Nana Akufo-Addo’s rejection of the settling of the suspected terrorists in Ghana has been supported by the flagbearer of the People’s National Convention (PNC), Dr Edward Mahama, who says it was bad for President Mahama to host the two former Guantanamo detainees in the country.

Nana Akufo-Addo was paying tribute at the funeral of the late Alhaji Alhassan Bin Salih, a former member of the Council of State during the Kufuor regime, in Wa yesterday.

“I am certain that if Alhaji Bin Salih were around today, he would be horrified about some of the careless language being employed by some in the discussions on the resettlement in our country of former Guantanamo Bay detainees,” he said.

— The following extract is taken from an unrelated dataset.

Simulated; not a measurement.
{"formula": "FeRhIr2", "space_group": "C2/m", "property": "relaxed structure and formation energy", "method": {"name": "r²SCAN", "program": "dft", "known_error": "On magnetic metals in our tests, it missed measured formation enthalpies by 0.08 eV per atom and volumes by 2% on average. Its competing phases and elements may have used any of our builds. Put on one zero, their energies agreed within 0.13 meV per atom in nine of ten, but about one magnetic run in fifty ended in another state."}, "notes": ["A learned potential took the relaxation's first steps, and DFT finished it. No distortion of lower symmetry was looked for, except any that an order of spins or orbitals brings, so the crystal may be unstable against one.", "The values with spin–orbit coupling rest on a further run, with no atom moved and the spins started along c. All the others leave it out.", "The hull is built from a list of measured and predicted phases of these elements, in the same method. Most of those were relaxed by a learned potential and then loosely by DFT, which in a few left the potential's cell as it was.", "In our tests the cohesive energies of 22 transition metals missed by 0.4 eV per atom on average, and a compound carries its elements' errors in proportion.", "The states at the Fermi level are averaged over about 0.1 eV.", "The formation energy is relative to ferromagnetic bcc Fe, fcc Rh and fcc Ir.", "Our list of phases has no other structure of this formula, so none was compared.", "r²SCAN puts the magnetic metals Cr, Fe and Co too low in energy beside many of their compounds, so one that has been made can seem unstable, most of all where that element is among its competing phases. In our tests, the formation energies of CoSb, Co₂P, Zr₂Co, HfCo₂, FeGe, FeSi and Cr₃Si lay about 0.1 to 0.2 eV per atom above measured ones, but those of Pt's alloys with Cr or Fe (CrPt₃, FePt, FePt₃ and Fe₃Pt) lay about as far below.", "r²SCAN can give a metal moments that are too large, or that the real one lacks, and can choose the wrong order."], "values": {"formation_energy_eV_per_atom": -0.109, "energy_above_hull_meV_per_atom": 19, "cohesive_energy_eV_per_atom": 6.2, "band_gap_eV": 0.0, "states_at_fermi_level_per_eV_per_atom": 0.78, "unenhanced_sommerfeld_coefficient_mJ_per_K2_per_mol_of_atoms": 1.83, "density_g_per_cm3": 16.49, "volume_Å3_per_atom": 13.68, "magnetic_order": "antiferromagnetic", "kind_of_order_is_decided_in_this_method": true, "net_moment_μB_per_formula_unit": 0.0, "formation_energy_with_spin_orbit_eV_per_atom": -0.115, "band_gap_with_spin_orbit_eV": 0.0, "states_at_fermi_level_with_spin_orbit_per_eV_per_atom": 0.8, "dimensions_of_bonding": 3, "is_polar": false, "nearest_neighbours_Å": {"Fe–Ir": 2.64, "Rh–Ir": 2.68}, "neighbours": {"Fe": "6 Ir (4 at 2.64 and 2 at 2.71 Å), 4 Rh at 2.69 Å and 2 Fe at 2.70 Å [cuboctahedron]", "Rh": "6 Ir (2 at 2.68 and 4 at 2.69 Å), 4 Fe at 2.69 Å and 2 Rh at 2.70 Å [cuboctahedron]", "Ir": "3 Fe (2 at 2.64 and 1 at 2.71 Å), 6 Ir (2 at 2.67 and 4 at 2.70 Å) and 3 Rh (1 at 2.68 and 2 at 2.69 Å) [cuboctahedron]"}, "lowest_mixture_of_other_formulas": [{"formula": "FeIr7", "space_group": "Fm-3m", "share_of_atoms": 0.444, "formation_energy_eV_per_atom": -0.071, "structure_is_from": "Alexandria"}, {"formula": "FeRh", "space_group": "Pm-3m", "share_of_atoms": 0.389, "formation_energy_eV_per_atom": -0.235, "structure_is_from": "the Materials Project"}, {"formula": "RhIr2", "space_group": "Immm", "share_of_atoms": 0.167, "formation_energy_eV_per_atom": -0.027, "structure_is_from": "Alexandria"}], "energy_above_that_mixture_meV_per_atom": 19}, "structure": {"cell": {"a": 8.886, "b": 2.703, "c": 4.642, "beta": 101.1}, "sites": [["Fe", "2a", 0, 0, 0], ["Rh", "2d", 0, 0.5, 0.5], ["Ir", "4i", 0.2533, 0, 0.7532]], "relaxed_in": "r²SCAN", "before_relaxation": {"source": "a calculated one from the Alexandria database", "space_group": "C2/m", "cell": {"a": 8.935, "b": 2.717, "c": 4.674, "beta": 100.81}, "sites": [["Fe", "2a", 0, 0, 0], ["Rh", "2d", 0, 0.5, 0.5], ["Ir", "4i", 0.2531, 0, 0.7543]]}}, "run_times": {"relaxation_and_ground_state": ["The learned potential PET-OMat, first guess at the structure, which DFT may not use (4 atoms): 10 s on 4 vCPUs (AMD EPYC).", "r²SCAN single point, 7 runs (4 atoms): from 11 s (900 k-points, light settings) to 35 s (960 k-points, spin-polarised, light settings) on 4 vCPUs (Intel Xeon), summing to 2.7 min.", "r²SCAN single point, 15 runs (spin-polarised): from 5 s (8 atoms, 480 k-points, light settings) to 51 s (16 atoms, 256 k-points, light settings) on 16 vCPUs, summing to 5.0 min.", "r²SCAN relaxation, 8 runs (spin-polarised): from 9 s (8 atoms, 384 k-points, 5 steps) to 63 s (16 atoms, 168 k-points, 5 steps) on 16 vCPUs, summing to 3.3 min.", "r²SCAN single point with band energies (16 atoms, 432 k-points, bands at 248 k-points, spin-polarised): 1.9 min on 16 vCPUs (Intel Xeon).", "r²SCAN single point with density of states (16 atoms, 90 k-points, 720-point k-mesh for the density of states, spin-polarised): 20 s on 16 vCPUs (AMD EPYC).", "r²SCAN+SOC single point with density of states (16 atoms, 90 k-points, 720-point k-mesh for the density of states): 4.0 min on 16 vCPUs (Intel Xeon).", "Together these used 4.1 vCPU-hours."]}}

According to the NPP flagbearer, President John Mahama breached Ghana’s anti-terrorism laws by agreeing with the United States government to host the two former detainees -  Mahmud Umar Muhammad Bin Atef and Khalid Muhammad Salih Al-Dhuby - who have been described as the foot soldiers of Osama Bin Laden’s Al-Qaeda group.

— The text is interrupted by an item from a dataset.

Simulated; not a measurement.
{"formula": "Li3Tl3PtO8", "space_group": "R-3m", "property": "relaxed structure and formation energy", "method": {"name": "r²SCAN", "program": "our DFT code", "known_error": "On oxides and halides in our tests, it missed measured formation enthalpies by 0.07 eV per atom and volumes by 1% on average. Its competing phases and elements may have used any of our builds. Put on one zero, their energies agreed within 0.13 meV per atom in nine of ten, but about one magnetic run in fifty ended in another state."}, "notes": ["The values with spin–orbit coupling rest on a further run, with no atom moved. All the others leave it out. In our tests on six compounds, our DFT code and VASP differed by 0.01 eV per atom on average in the coupling's effect on the formation energy.", "The hull is built from a list of measured and predicted phases of these elements, in the same method. Most of those were relaxed by a learned potential and then loosely by DFT, which in a few left the potential's cell as it was.", "In our tests the cohesive energies of 22 transition metals missed by 0.4 eV per atom on average, and a compound carries its elements' errors in proportion.", "Without spin–orbit coupling, which lowers free atoms of Tl, Pb, Bi and Po, the cohesive energy is too high.", "A label such as O1 counts that element's sites, in the structure's order.", "The formation energy is relative to bcc Li, hcp Tl, fcc Pt and O₂ molecules.", "Our list of phases has no other structure of this formula, so none was compared.", "In our tests on compounds of Rh, Ir, Pd, Pt or Au with oxygen or a halogen, the gap in r²SCAN was typically 30 to 50% narrower than HSE06's, which may itself be too wide.", "With spin–orbit coupling a gap in r²SCAN is usually too narrow, so it needn't be nearer the real one than the gap without."], "values": {"formation_energy_eV_per_atom": -1.171, "energy_above_hull_meV_per_atom": 32, "cohesive_energy_eV_per_atom": 3.8, "band_gap_eV": 1.22, "gap_is_direct": true, "least_direct_gap_eV": 1.22, "density_g_per_cm3": 8.6, "volume_Å3_per_atom": 12.32, "magnetic_order": "none", "formation_energy_with_spin_orbit_eV_per_atom": -1.158, "band_gap_with_spin_orbit_eV": 1.09, "least_direct_gap_with_spin_orbit_eV": 1.09, "dimensions_of_bonding": 3, "is_polar": false, "nearest_neighbours_Å": {"Pt–O": 2.01, "Li–O": 2.24, "Tl–O": 2.27}, "neighbours": {"Li": "6 O (4 at 2.24 and 2 at 2.26 Å) [LiO₆ octahedron, angles 80 to 100°]", "Tl": "6 O (2 at 2.27 and 4 at 2.32 Å) [TlO₆ octahedron, angles 74 to 106°]", "Pt": "6 O at 2.01 Å [PtO₆ octahedron]", "O1": "3 Li at 2.26 Å and 3 Tl at 2.27 Å", "O2": "1 Pt at 2.01 Å, 2 Li at 2.24 Å and 2 Tl at 2.32 Å"}, "shortest_distances_of_other_pairs_Å": {"Li–Tl": 3.11, "Li–Pt": 3.11, "Li–Li": 3.29, "Tl–Tl": 3.29, "Tl–Pt": 3.29}, "lowest_mixture_of_other_formulas": [{"formula": "LiTlO2", "space_group": "P4/nmm", "share_of_atoms": 0.622, "formation_energy_eV_per_atom": -1.279, "structure_is_from": "our own calculations"}, {"formula": "Tl2Pt2O7", "space_group": "Fd-3m", "share_of_atoms": 0.244, "formation_energy_eV_per_atom": -0.852, "structure_is_from": "the Materials Project"}, {"formula": "Li2PtO3", "space_group": "C2", "share_of_atoms": 0.133, "formation_energy_eV_per_atom": -1.495, "structure_is_from": "the Materials Project"}], "energy_above_that_mixture_meV_per_atom": 32}, "structure": {"cell": {"a": 6.588, "c": 14.749}, "sites": [["Li", "9d", 0.5, 0, 0.5], ["Tl", "9e", 0.5, 0, 0], ["Pt", "3a", 0, 0, 0], ["O", "6c", 0, 0, 0.2491], ["O", "18h", 0.146, 0.854, 0.0762]], "relaxed_in": "r²SCAN", "before_relaxation": {"source": "a guess, made by putting other elements into a known structure and scaling its cell", "space_group": "R-3m", "cell": {"a": 6.486, "c": 15.935}, "sites": [["Li", "9d", 0.5, 0, 0.5], ["Tl", "9e", 0.5, 0, 0], ["Pt", "3a", 0, 0, 0], ["O", "6c", 0, 0, 0.2573], ["O", "18h", 0.1462, 0.8538, 0.0668]]}}, "notes_on_the_results": {"notes": ["DFT reaches this structure both by itself and after a learned potential has taken the relaxation's first steps. No distortion of lower symmetry was looked for, except any that an order of spins or orbitals brings, so the crystal may be unstable against one.", "Through its 6 O, Li shares edges with 4 Li, 4 Tl and 2 Pt, and corners with 6 Tl. Through its 6 O, Tl shares edges with 4 Li, 4 Tl and 2 Pt, and corners with 6 Li. Through its 6 O, Pt shares edges with 6 Li and 6 Tl.", "No moments survive from a start with parallel spins.", "The band gap is direct, at Γ."]}, "run_times": {"relaxation_and_ground_state": ["The learned potential PET-MAD, first guess at the structure, which DFT may not use (15 atoms): 13 s on 4 vCPUs (Intel Xeon).", "Our DFT code, r²SCAN single point, 4 runs (15 atoms): from 10 s (50 k-points) to 24 s (4×4×4 k-mesh, spin-polarised) on 4 vCPUs (Intel Xeon), summing to 76 s.", "Our DFT code, r²SCAN relaxation, 3 runs (15 atoms): from 10 s (50 k-points, 2 steps) to 16 s (4×4×4 k-mesh, 5 steps) on 4 vCPUs (Intel Xeon), summing to 41 s.", "Our DFT code, r²SCAN single point with band energies, 2 runs (15 atoms, 4×4×4 k-mesh): 10 s (bands at 3 k-points) and 20 s (bands at 60 k-points) on 4 vCPUs (Intel Xeon).", "Our DFT code, r²SCAN+SOC single point with band energies, 2 runs (15 atoms, 50 k-points): 13 s (bands at 8 k-points) and 13 s (with a search for the band edges over many further k-points) on 16 vCPUs (Intel Xeon).", "Together these used 18 vCPU-minutes."]}}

Nana Addo said Section 35 of the Anti-Terrorism Act, 2008 (Act 762) prohibits the transaction into which President Mahama entered with the United States government and described the president’s action as “lawlessness in the highest levels of the state,” adding that it could not “produce good governance.”

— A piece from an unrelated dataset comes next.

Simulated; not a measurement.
{"formula": "CsOsNbO6", "space_group": "Imma", "property": "relaxed structure and formation energy", "method": {"name": "r²SCAN", "program": "dft", "known_error": "On oxides and halides in our tests, it missed measured formation enthalpies by 0.07 eV per atom and volumes by 1% on average. Its competing phases and elements may have used any of our builds. Put on one zero, their energies agreed within 0.13 meV per atom in nine of ten, but about one magnetic run in fifty ended in another state."}, "notes": ["A learned potential took the relaxation's first steps, and DFT finished it. No distortion of lower symmetry was looked for, except any that an order of spins or orbitals brings, so the crystal may be unstable against one.", "The values with spin–orbit coupling rest on a further run, with no atom moved and the spins started along c. All the others leave it out.", "The hull is built from a list of measured and predicted phases of these elements, in the same method. Most of those were relaxed by a learned potential and then loosely by DFT, which in a few left the potential's cell as it was.", "In our tests the cohesive energies of 22 transition metals missed by 0.4 eV per atom on average, and a compound carries its elements' errors in proportion.", "The states at the Fermi level are averaged over about 0.1 eV.", "A label such as O1 counts that element's sites, in the structure's order.", "The formation energy is relative to bcc Cs, hcp Os, bcc Nb and O₂ molecules.", "Our list of phases has no other structure of this formula, so none was compared.", "Without a U, r²SCAN can turn an insulating oxide or halide with moments into a metal.", "The magnetic orders were compared without spin–orbit coupling, which is strong on Os, and can change which is lowest.", "r²SCAN can give a metal moments that are too large, or that the real one lacks, and can choose the wrong order."], "caution": "Some of these results are doubtful; see the notes after them.", "structure": {"cell": {"a": 7.227, "b": 7.393, "c": 10.363}, "sites": [["Cs", "4e", 0, 0.25, 0.625], ["Os", "4c", 0.25, 0.25, 0.25], ["Nb", "4a", 0, 0, 0], ["O", "4e", 0, 0.25, 0.3119], ["O", "4e", 0, 0.25, 0.9362], ["O", "16j", 0.1921, 0.0693, 0.127]], "relaxed_in": "r²SCAN", "before_relaxation": {"source": "a calculated one from the Alexandria database", "space_group": "Imma", "cell": {"a": 7.293, "b": 7.514, "c": 10.486}, "sites": [["Cs", "4e", 0, 0.25, 0.6191], ["Os", "4c", 0.25, 0.25, 0.25], ["Nb", "4a", 0, 0, 0], ["O", "4e", 0, 0.25, 0.2959], ["O", "4e", 0, 0.25, 0.9361], ["O", "16j", 0.1996, 0.0699, 0.1236]]}}, "values": {"formation_energy_eV_per_atom": -2.027, "energy_above_hull_meV_per_atom": 15, "cohesive_energy_eV_per_atom": 5.61, "band_gap_eV": 0.0, "states_at_fermi_level_per_eV_per_atom": 0.49, "unenhanced_sommerfeld_coefficient_mJ_per_K2_per_mol_of_atoms": 1.16, "density_g_per_cm3": 6.14, "volume_Å3_per_atom": 15.38, "magnetic_order": "ferromagnetic", "kind_of_order_is_decided_in_this_method": false, "net_moment_μB_per_formula_unit": 2.0, "formation_energy_with_spin_orbit_eV_per_atom": -2.032, "band_gap_with_spin_orbit_eV": 0.0, "states_at_fermi_level_with_spin_orbit_per_eV_per_atom": 0.51, "dimensions_of_bonding": 3, "is_polar": false, "nearest_neighbours_Å": {"Os–O": 1.89, "Nb–O": 1.96, "Cs–O": 3.23}, "neighbours": {"Cs": "18 O (6 at 3.23 to 3.24 and 12 at 3.67 to 3.76 Å)", "Os": "6 O (4 at 1.89 and 2 at 1.92 Å) [OsO₆ octahedron]", "Nb": "6 O (2 at 1.96 and 4 at 1.98 Å) [NbO₆ octahedron]", "O1": "2 Os at 1.92 Å (141° apart) and 1 Cs at 3.24 Å", "O2": "2 Nb at 1.96 Å (141° apart) and 3 Cs (1 at 3.23 and 2 at 3.67 Å)", "O3": "1 Os at 1.89 Å, 1 Nb at 1.98 Å (Os–O–Nb 142°) and 3 Cs (1 at 3.24, 1 at 3.68 and 1 at 3.76 Å)"}, "shortest_distances_of_other_pairs_Å": {"Os–Os": 3.61, "Os–Nb": 3.66, "Nb–Nb": 3.7}, "lowest_mixture_of_other_formulas": [{"formula": "Cs2Nb4O11", "space_group": "Pnna", "share_of_atoms": 0.472, "formation_energy_eV_per_atom": -2.846, "structure_is_from": "the Materials Project"}, {"formula": "CsOs2O6", "space_group": "Fd-3m", "share_of_atoms": 0.4, "formation_energy_eV_per_atom": -1.361, "structure_is_from": "the Materials Project"}, {"formula": "Cs2Os2O9", "space_group": "P1", "share_of_atoms": 0.072, "formation_energy_eV_per_atom": -1.338, "structure_is_from": "our own calculations"}, {"formula": "OsO4", "space_group": "C2/c", "share_of_atoms": 0.056, "formation_energy_eV_per_atom": -1.023, "structure_is_from": "the Materials Project"}], "energy_above_that_mixture_meV_per_atom": 15}, "notes_on_the_results": {"notes": ["Through its 6 O, Os shares corners with 2 Os (Os–O–Os 141°) and 4 Nb. Through its 6 O, Nb shares corners with 4 Os and 2 Nb (Nb–O–Nb 141°). That count leaves out Cs.", "The magnetic order is undecided, since the lowest states are too close to rank with confidence."]}, "run_times": {"relaxation_and_ground_state": ["The learned potential PET-MAD, first guess at the structure, which DFT may not use (18 atoms): 14 s on 4 vCPUs (AMD EPYC).", "r²SCAN single point, 2 runs (18 atoms): 19 s (5×5×5 k-mesh, light settings) and 28 s (45 k-points, spin-polarised) on 4 vCPUs (Intel Xeon).", "r²SCAN single point, 16 runs (spin-polarised): from 4 s (18 atoms, 5×5×5 k-mesh, light settings) to 99 s (36 atoms, 192 k-points) on 16 vCPUs, summing to 8.1 min.", "r²SCAN relaxation, 2 runs (spin-polarised): 35 s (18 atoms, 5×5×5 k-mesh, 8 steps) and 94 s (36 atoms, 72 k-points, 6 steps) on 16 vCPUs (Intel Xeon).", "r²SCAN single point with band energies, 3 runs (18 atoms, 384 k-points, spin-polarised): from 35 s (bands at 23 k-points) to 63 s (bands at 153 k-points) on 16 vCPUs (Intel Xeon), summing to 2.2 min.", "r²SCAN single point with density of states (18 atoms, 4×4×4 k-mesh, 8×8×8 k-mesh for the density of states, spin-polarised): 14 s on 16 vCPUs (Intel Xeon).", "r²SCAN+SOC single point with density of states (18 atoms, 4×4×4 k-mesh, 8×8×8 k-mesh for the density of states): 93 s on 16 vCPUs (Intel Xeon).", "Together these used 3.9 vCPU-hours."]}}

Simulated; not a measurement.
{"formula": "Hf2ZrFe", "space_group": "Cmcm", "property": "orbital make-up of the electronic states", "method": {"name": "r²SCAN, with Löwdin's projections of the states", "program": "our DFT code", "known_error": "In our tests on 61 crystals, our DFT code and VASP agreed within 0.05 eV on a centre and 1 point on a share nine times in ten, but another choice of orbitals often changes a share by 10 to 60% of itself, and typically moves a centre by 0.1 eV, or by 0.3 for an early metal's d and 0.7 for a metal's p."}, "notes": ["Our DFT code projects the states on free atoms' orbitals, made orthogonal by Löwdin's method, and our own script averages over energy, so counts and shares are approximate.", "A shell's centre is the mean energy of the middle 80% of its filled states, over all its element's atoms, and its marks are the means around their 10% and 90% points. Its count includes its share of the bonds, so a formally empty shell has one too.", "Energies are from the Fermi level, and states are counted down to −12 eV, or −17 for Hf 5d and Zr 4d. A shell may have gaps between its marks, so its centre is a mean and needn't be a level. Weight in a distant band can pull a mark far out, and the centre too.", "Densities of states are of both spins, and are converged to about 5%, except beside narrow peaks and in dips. Those at the Fermi level are averaged over about 0.1 eV, so beside a steep edge they take in its tail.", "The rest of the states lies in shells that aren't named, such as most elements' outer s, or in no orbital, as between the atoms. Most metals' empty p shells aren't projected on, so their neighbours' counts and shares take in part of that weight.", "These states are calculated without spin–orbit coupling, which would split Hf 5d.", "The remaining notes are on the crystal's structure and ground state.", "r²SCAN puts the magnetic metals Cr, Fe and Co too low in energy beside many of their compounds, so one that has been made can seem unstable, most of all where that element is among its competing phases.", "r²SCAN can give a metal moments that are too large, or that the real one lacks, and can choose the wrong order."], "caution": "The crystal's structure or ground state is in some doubt; see the notes after the results.", "structure": {"cell": {"a": 3.307, "b": 11.078, "c": 8.589}, "sites": [["Hf", "8f", 0, 0.1385, 0.06], ["Zr", "4c", 0, 0.4362, 0.25], ["Fe", "4c", 0, 0.7433, 0.25]], "relaxed_in": "r²SCAN", "starting_structure": "a calculated one from the Alexandria database"}, "values": {"filled_shells": {"Hf 5d": {"electrons_per_atom": 3.1, "centre_eV": -1.77, "lower_mark_eV": -3.5, "upper_mark_eV": -0.4}, "Zr 4d": {"electrons_per_atom": 3.1, "centre_eV": -1.59, "lower_mark_eV": -3.5, "upper_mark_eV": -0.3}, "Fe 3d": {"electrons_per_atom": 6.9, "centre_eV": -2.04, "lower_mark_eV": -3.2, "upper_mark_eV": -0.7}}, "states_at_the_fermi_level_per_eV_per_atom": 0.94, "mean_states_per_eV_per_atom_in_ranges_from_the_fermi_level": {"−1.5 to 0 eV": 1.15, "−0.3 to 0 eV": 1.0, "0 to 0.3 eV": 0.91, "0 to 1.5 eV": 1.0}, "shares_at_the_fermi_level_percent": {"Hf 5d": 40, "Zr 4d": 26, "Fe 3d": 17, "the rest": 16}, "states_at_the_fermi_level_per_eV_per_atom_of_its_element": {"Hf 5d": 0.76, "Zr 4d": 0.99, "Fe 3d": 0.65}}, "ground_state": {"method": "r²SCAN", "program": "our DFT code", "energy_above_hull_meV_per_atom": 92, "magnetic_order": "antiferromagnetic", "kind_of_order_is_decided_in_this_method": false}, "notes_on_the_results": {"notes": ["Within 1.5 eV of the Fermi level the density of states, per eV and atom and averaged over about 0.1 eV, is highest (1.48) at −0.85 eV. Within 1.5 eV of the Fermi level it is lowest (0.84) at +1.10 eV.", "The remaining notes are on the crystal's structure and ground state.", "The magnetic order is undecided, since the lowest states are too close to rank with confidence."]}, "run_times": {"this_property": ["Our DFT code, r²SCAN single point with density of states (16 atoms, 176 k-points, 960-point k-mesh for the density of states, spin-polarised): 4.0 min on 16 vCPUs (AMD EPYC)."]}}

“Since he claimed that only Presidents Rawlings and Kufuor have the right to criticise him, I would have wished that he had found them worthy and consulted those our two former leaders before he took this grave decision that has consequences for us all.

“If he had done so, the Ghanaian people may have all been spared the disquiet and anxiety in this time of justifiably heightened fear of global terrorism...,” he said.

He described Alhaji Bin Salih as a personality who “stood not just for the NPP, but stood and fought for the peace and integrity of Ghana,” saying, “He believed in religious tolerance.”

Edward Mahama
The PNC leader, Dr Edward Mahama, said he would have rejected the suspected terrorists if he were in the president’s position.

“Edward Mahama would not have brought the Guantanamo Bay people at this time because we are going into an election with a disputed voter register; we have seen within the parties incidents of violence and then you bring in people with violence. I think it is a wrong move.”

He argued that President Mahama had broken Ghana’s 60-year record of being non-aligned to any super power and that “by this one act, we have aligned ourselves to America,” exposing the country to unanticipated threats.

“We were non-aligned when there was a bipolar world - Russia and America. We were non-aligned when there was a uni-polar when America alone was the super power. Now we have Russia, China and America. I don’t think we should have taken this step,” Dr Mahama stated.

Several religious bodies, including the Catholic Bishops’ Conference, have expressed disgust at the hosting of the Al-Qaeda terrorists from Guantanamo Bay.

The Catholic Bishops, who have threatened to stage a demonstration over the reckless action, have described the decision as “wrong and dangerous.”

“We, the members of the Ghana Catholic Bishops’ Conference, have received news of the transfer of two former Guantanamo Bay prisoners, namely, Mahmoud Omar Mohammed Bin Atef (36 years) and Khalid Shayk Mohammed (34 years) to Ghana with great distress and sadness and wish to call on our government to act responsibly and in the interest of the nation by sending these men back to wherever they came from,” the Bishops said.